The stories of the gods are not the gods. The descriptions of the gods given in those stories are not the nature of the gods. They are fingers pointing at the moon.


This is not the Moon.

To borrow a Buddhist story:

The nun Wu Jincang asked the Sixth Patriarch Huineng: “I have studied the Mahaparinirvana sutra for many years, yet there are many areas I do not quite understand. Please enlighten me.”

Huineng: I am illiterate. Please read out the characters to me and perhaps I will be able to explain the meaning.

Nun: You cannot even recognize the characters. How are you able then to understand the meaning?

Huineng: Truth has nothing to do with words. Truth can be likened to the bright moon in the sky. Words, in this case, can be likened to a finger. The finger can point to the moon’s location. However, the finger is not the moon. To look at the moon, it is necessary to gaze beyond the finger, right?

Or, you can watch this Bruce Lee video, if you prefer.

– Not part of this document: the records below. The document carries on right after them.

First-principles data

Within B3LYP-D4/C-PCM, TS2 (aqueous Si–O cleavage by NH₂O⁻, Si(OSiH₃)₃-OH cluster model of SiO₂) (3 further explicit waters, etchant at 1 mol/L, associative path; at this point: Si-O forms) is found to have a Si–O distance to the leaving group of 1.743 angstrom, an unsigned wavenumber of the imaginary mode of 89 1/cm, an interatomic distance r(Si-O) for the developing bond of 2.685 angstrom and an angle between the incoming and leaving groups at the reaction center of 77 degrees.
the second transition state in the aqueous cleavage of the Si-O bond of Si(CH=CH2)(OH)2-OSiH3 (a cluster model of a low-k film or a silane's monolayer) by acid hydrolysis with H3O⁺ (3 further explicit waters, etchant at 1 mol/L, associative path; at this point: Si-O breaks and H transfer) was studied in B3LYP-D4/C-PCM (remark: a structure keeps a stray imaginary mode), where its Si–O distance to the leaving group equals 2.045 angstrom and its unsigned wavenumber of the imaginary mode equals 496 1/cm.
Within B3LYP-D4/C-PCM, the third transition state in the aqueous cleavage of the Si-O bond of Si(OH)3-OB(OH)3⁻ (a cluster model of borosilicate glass) by water (3 further explicit waters, in pure water, associative path; at this point: Si-O breaks) is found to have a Si–O distance to the leaving group of 2.198 angstrom and an unsigned wavenumber of the imaginary mode of 125 1/cm.
Within B3LYP-D4/C-PCM, the second intermediate in the aqueous cleavage of the Si-O bond of SiF3-OAs(OH)2 (a cluster model of arsenic-doped oxide) by HF2⁻ (3 further explicit waters, etchant at 1 mol/L, associative path; at this point: adduct) is found to have a Si–O distance to the leaving group of 1.801 angstrom.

Simulation summary

harmonic transition-state theory on optB88-vdW//rev-vdW-DF2 predicts that SiIOCH(CH2N(CH3)2)(CH3)* → dmap* + SiI* on Ni-terminated δ-Ni2Si(100) (b < a < c) (dmap: 1-dimethylamino-2-propoxide) (remark: the same calculation in rev-vdW-DF2 missed its lab check on barriers; further bonds break past the saddle) has a log10 of the forward rate constant in s⁻¹ at 200 °C of 1.6, a log10 of the forward rate constant in s⁻¹ at 300 °C of 3.5 and a log10 of the forward rate constant in s⁻¹ at 400 °C of 4.8.
harmonic transition-state theory on optB88-vdW//rev-vdW-DF2 gives Al(N(CH3)2)2Cl* decomposition to Al(N(CH3)2)Cl* and N(CH3)2* on the Al-terminated (110) surface of Al3Ti (remark: the same calculation in rev-vdW-DF2 missed its lab check on barriers) a log10 of the forward rate constant in s⁻¹ at 200 °C of 4.4, a log10 of the forward rate constant in s⁻¹ at 300 °C of 6.0, a log10 of the forward rate constant in s⁻¹ at 400 °C of 7.1, a 300 °C reverse rate constant per site at unit coverages, log10(k/s⁻¹) of 5.5 and a base-10 logarithm of the reactive sticking coefficient at 300 °C of 0.0.
harmonic transition-state theory on rev-vdW-DF2 predicts that splitting of CH2C(CH)CH2* into CH2CCH2* + CH* on the mixed aluminum/rhodium-terminated RhAl(110) surface (remark: this method missed its lab check on barriers; the saddle has no imaginary mode on a rigid slab) has a log10 of the forward rate constant in s⁻¹ at 200 °C of 5.7, a log10 of the forward rate constant in s⁻¹ at 300 °C of 7.1, a log10 of the forward rate constant in s⁻¹ at 400 °C of 8.1 and a 300 °C reverse rate constant per site at unit coverages, log10(k/s⁻¹) of 9.6.
harmonic transition-state theory on r²SCAN+rVV10//rev-vdW-DF2 gives Si3H8(ad) → SiH3SiH2SiH2(ad) + H(ad) on Ni/Si-terminated NiSi(111) precovered with 2.6 × 10¹⁴ Si atoms/cm² (simulation cell of 1.16 nm² in the surface plane) (remark: the same calculation in rev-vdW-DF2 missed its lab check on clean surfaces' barriers) a log10 of the forward rate constant in s⁻¹ at 200 °C of 7.9, a log10 of the forward rate constant in s⁻¹ at 300 °C of 8.5, a log10 of the forward rate constant in s⁻¹ at 400 °C of 8.9, a 300 °C reverse rate constant per site at unit coverages, log10(k/s⁻¹) of 0.8 and a base-10 logarithm of the reactive sticking coefficient at 300 °C of -3.9.
harmonic transition-state theory on rev-vdW-DF2 predicts that the reaction chain-C6* → CCCC* + C2* on Ru/Si-terminated CsCl-type RuSi(110) (chain-C6: a chain of bare carbon atoms) (remark: this method missed its lab check on barriers; the surface itself rearranges; a much lower path may exist) has a log10 of the forward rate constant in s⁻¹ at 200 °C of -7.6, a log10 of the forward rate constant in s⁻¹ at 300 °C of -4.1, a log10 of the forward rate constant in s⁻¹ at 400 °C of -1.7 and a 300 °C reverse rate constant per site at unit coverages, log10(k/s⁻¹) of 4.1.
harmonic transition-state theory on r²SCAN+rVV10//rev-vdW-DF2 predicts that the reaction Ir(EtCp)(cod)* + O* → Ir(cod)* + cyclo[C(CH2CH3)(O)CHCHCHCH]* on Ir(111) (cod: 1,5-cyclooctadiene) (remark: the same calculation in rev-vdW-DF2 missed its lab check on barriers; DFT didn't follow the whole path) has a log10 of the forward rate coefficient in s⁻¹ per surface site at 200 °C, for unit coverages of the reactants of 8.5, a log10 of the forward rate coefficient in s⁻¹ per surface site at 300 °C, for unit coverages of the reactants of 9.1, a log10 of the forward rate coefficient in s⁻¹ per surface site at 400 °C, for unit coverages of the reactants of 9.6 and a 300 °C reverse rate constant per site at unit coverages, log10(k/s⁻¹) of -13.7.

DFT results

With DFT (r2SCAN), we obtain for Ge2Pt3 (Cmcm, orthorhombic) a magnetization M of 0.0 μB per atom.
With DFT (r2SCAN), we obtain for GaZr2CS2 (P-3m1) a shear modulus of 63 GPa and an E of 149 GPa.
With DFT-PBEsol, we obtain for N5Pa4Zr (I4/m, tetragonal) a formation enthalpy of -1.8 eV atom⁻¹.
Calculations on AlCa2CoCr2O8 (P21/c, monoclinic) with DFT (r2SCAN) yield a bulk modulus B of 196 GPa.
Calculations on GaB2N3 (Cmc21) with hybrid DFT (HSE06) yield a cell volume per atom of 7 Å3/atom.
With hybrid DFT (HSE06), we obtain for SSe3W2 (Pnma, orthorhombic) a calculated VBM–CBM gap of 1.7 eV.
With hybrid DFT (HSE06), we obtain for InPO4 (Pnma) a magnetization M of 0.0 μB per atom.
Calculations on AsNa3Te3 (P213, cubic) with r²SCAN+rVV10 yield a theoretical density of 4.17 g cm⁻³, an energy relative to competing phases of 10 meV atom⁻¹ and a cohesive energy E_c of 2.71 eV atom⁻¹.
With DFT (r2SCAN), we obtain for Ga2InTi6 (C2/m, monoclinic) a cell volume per atom of 17 Å3/atom.
Calculations on KTi7C26S14 (P3) with r²SCAN+rVV10 yield a theoretical density of 2.46 g cm⁻³, an energy relative to competing phases of 26 meV atom⁻¹, a cohesive energy E_c of 6.50 eV atom⁻¹ and an electronic density of states at the Fermi level N(E_F) of 0.16 per eV per atom.
With PET-MAD, on structures that it relaxed and DFT didn't, we obtain for the (001) surface of Ni2PbV (I4/mmm, tetragonal) (remark: on (001), next to Ni and V) a dissociative adsorption energy of H2 with fragments on neighboring sites, relaxed and evaluated with a machine-learned potential of -0.50 eV.
Calculations on C11b tungsten disilicide with DFT (r2SCAN) yield a formation enthalpy of -0.3 eV atom⁻¹. When it is measured, the formation enthalpy is -94.1 kJ/mol (298 K).
With hybrid DFT (HSE06), we obtain for AlGa11O18 (Cm, monoclinic) a calculated VBM–CBM gap of 4.4 eV.
Calculations on IrLaO3 (Pnma, orthorhombic) with hybrid DFT (HSE06) yield a calculated VBM–CBM gap of 2.3 eV.
With rev-vdW-DF2, we obtain for Hf2PdSeTa2 (P4/nmm, tetragonal) a cell volume per atom of 19 Å3/atom.
Calculations on Ir13O26(O2) (P2/m) with DFT (r2SCAN) yield a formation enthalpy of -0.9 eV atom⁻¹.
With DFT (r2SCAN), we obtain for Al4GeIrScSi (R3m, rhombohedral) a cell volume per atom of 18 Å3/atom.
With DFT (r2SCAN), we obtain for AlFe3GeSi2 (Pmma, orthorhombic) a cell volume per atom of 12 Å3/atom.
Calculations on LaO(NO3) (R32) with hybrid DFT (HSE06) yield a calculated minimum direct band gap of 3.28 eV and a calculated band gap including spin-orbit coupling of 3.18 eV.
Calculations on the (110) surface of Ba3InO (Pm-3m) with RPBE (remark: on (110), next to Ba and In) yield a dissociation barrier of adsorbed N2 (RPBE) of 2.19 eV, a dissociative adsorption barrier of gas-phase N2 (RPBE) of 1.90 eV and a RPBE transition-state energy for N2 dissociation of 1.9 eV.
With DFT (r2SCAN), we obtain for the (010) surface of ZnBeAlPN4 (Pc) an ionization energy of 5.5 eV.
With r²SCAN+rVV10, we obtain for C3Sc3Ta (P21/m, monoclinic) a cell volume per atom of 14 Å3/atom.
Calculations on the (010) surface of CuGaO6SZn (Cc, monoclinic) with DFT (r2SCAN) yield an ionization energy of 6.0 eV.
Calculations on Zr14N19 (C2/m) with DFT (r2SCAN) yield a theoretical density of 5.80 g cm⁻³, an energy relative to competing phases of 47 meV atom⁻¹, a cohesive energy E_c of 6.91 eV atom⁻¹ and an electronic density of states at the Fermi level N(E_F) of 0.07 per eV per atom.
With DFT (r2SCAN), we obtain for Cs3KSn4P4 (P63mc) a bulk modulus B of 29 GPa.
With r²SCAN+U, we obtain for Mo3O13Rb7 (P-1, triclinic) a bulk modulus B of 22 GPa.
Calculations on the (111) surface of Pd5Se4 (P2) with the study of adsorption in BEEF-vdW (on RPBE's structures) yield a Bayesian error estimate σ for the adsorption energy of carbon (BEEF-vdW) of 0.22 eV, a BEEF-vdW uncertainty in the adsorption energy of CH3 of 0.17 eV and a Bayesian error estimate (BEEF-vdW) for the difference in carbon and CH3 adsorption energies of 0.36 eV.
Calculations on the (100) surface of HfO5Sr2Zn (Ima2, orthorhombic) with DFT (r2SCAN) yield an ionization energy of 5.3 eV.
Calculations on a neutral Cu vacancy in KCuHfTeSe2 (Cmcm) with r²SCAN+rVV10 yield a total magnetic moment change ΔM upon vacancy formation of 0.00 Bohr magnetons.
With r²SCAN+rVV10, we obtain for tantalum diselenide (R-3m, rhombohedral) a theoretical density of 8.45 g cm⁻³, an energy relative to competing phases of 17 meV atom⁻¹, a cohesive energy E_c of 5.50 eV atom⁻¹ and an electronic density of states at the Fermi level N(E_F) of 0.37 per eV per atom. Measurements on TaSe2 (2H, P63/mmc) find a density of 8.66 g/cm³.
Calculations on the (0001) surface of Re2C (P63/mmc) with DFT (r2SCAN) yield an E_vac − E_F of 5.9 eV.
Calculations on TiCo7Ga16 (I4/mmm) with DFT (r2SCAN) yield a cell volume per atom of 15 Å3/atom.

{"compound": "zinc blende CSi", "system": "Ni_{Si} defect, defect charge +2, carrier-phonon scattering not included", "method": "r2SCAN + T-matrix and Boltzmann transport", "remark": "this method missed its lab check on dopants that give free carriers; the defect's scattering is probably a little low; may not be converged in the phonon mesh", "lattice contribution to the thermal conductivity at 300 K with 1 × 10¹⁷ defects per cm³ [W m⁻¹ K⁻¹]": 504, "κph (T = 300 K, n_def = 1 × 10¹⁸ cm⁻³) [W m⁻¹ K⁻¹]": 492, "κ_lat(300 K) at a defect concentration of 1×10¹⁹ cm⁻³ [W m⁻¹ K⁻¹]": 420, "κL at 300 K with 1 × 10²⁰ defects/cm³ [W m⁻¹ K⁻¹]": 250, "300 K lattice thermal conductivity at a defect density of 1E21 cm-3 [W m⁻¹ K⁻¹]": 110}
{"compound": "wurtzite AlN", "space_group": "#186", "system": "Sb_{Al} defect, neutral defect, directionally averaged", "method": "PBEsol (partly with r2SCAN force constants) + T-matrix and Boltzmann transport", "remark": "the same calculation in r2SCAN missed its lab check", "lattice contribution to the thermal conductivity at 300 K with 1 × 10¹⁷ defects per cm³ [W m⁻¹ K⁻¹]": 310, "κph (T = 300 K, n_def = 1 × 10¹⁸ cm⁻³) [W m⁻¹ K⁻¹]": 291, "κ_lat(300 K) at a defect concentration of 1×10¹⁹ cm⁻³ [W m⁻¹ K⁻¹]": 219, "κL at 300 K with 1 × 10²⁰ defects/cm³ [W m⁻¹ K⁻¹]": 92.3, "300 K lattice thermal conductivity at a defect density of 1E21 cm-3 [W m⁻¹ K⁻¹]": 23.5}
{"compound": "rhombohedral GaInO4Zn", "space_group": "#160", "system": "La_{In} defect, direction-averaged, ordered cell, neutral charge state", "method": "r2SCAN + T-matrix and Boltzmann transport", "remark": "this method missed its lab check; the real, disordered material conducts heat much less well", "lattice contribution to the thermal conductivity at 300 K with 1 × 10¹⁷ defects per cm³ [W m⁻¹ K⁻¹]": 24.8, "κph (T = 300 K, n_def = 1 × 10¹⁸ cm⁻³) [W m⁻¹ K⁻¹]": 24.7, "κ_lat(300 K) at a defect concentration of 1×10¹⁹ cm⁻³ [W m⁻¹ K⁻¹]": 24.3, "κL at 300 K with 1 × 10²⁰ defects/cm³ [W m⁻¹ K⁻¹]": 22.0, "300 K lattice thermal conductivity at a defect density of 1E21 cm-3 [W m⁻¹ K⁻¹]": 15.0}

The gods are what we experience when we encounter them in the world. They’re the feeling of presence when we pour out libations or make other offerings. They’re the entity that enters our dreams to speak to us, regardless of what movie star our sleeping brains make them look like. They’re the voices that sometimes whisper to us at strange moments, they’re the forces that direct the falling runes or the shuffled tarot, they’re the power that leaves us awe-struck and silent when we look at the vinyards or the ocean or feel ourselves falling into the starry sky as we lay aground, gazing into the heavens.

The point is, the gods are not the images crafted by ancient poets to describe them, and they’re not the words Christian scholars used to write down those old epics, and they’re certainly not the words used by Victorian and later story-book writers to translate those writings.

The point is, the gods are not the morally questionable super-humans described old tales. They are what we find when we hear or read those tales, and decide to go looking for the gods. The myths may suggest ways to go about this search, but they don’t describe what you are going to find when you do it. More, you haven’t failed if what you find isn’t exactly like the character in the stories.

I can’t tell you that the figure from your dream was definitely not a god. I can’t even tell you that the figure was definitely not Dionysos–or that it definitely was, for that matter. I sure as hell can’t tell you that what you encountered was not Dionysos because you saw him wearing a kind of vine-wreath not mentioned in myth, or because I don’t like the actor your brain cast him as. In the end, the gods will reveal themselves to each of us as they will, not as we wish.

What I can do is say whether or not your experience matches my own. I can decide to include or not include your experience into my understanding of Dionysos (or whoever). I can decide whether or not I’ll advise others to do so. I can tell you whether or not I think doing, literally, what the god said is actually a good idea for you. If I’m teaching you a particular tradition, I can tell you whether or not that experience of the gods works with the rest of the tradition’s practice.

So study the myths, not to tell you what the gods are, but to tell you how to start the journey to reach them. Share your experiences of the gods with others, not so they can tell you whether you’re right or wrong, but so you can know that you aren’t alone on this road.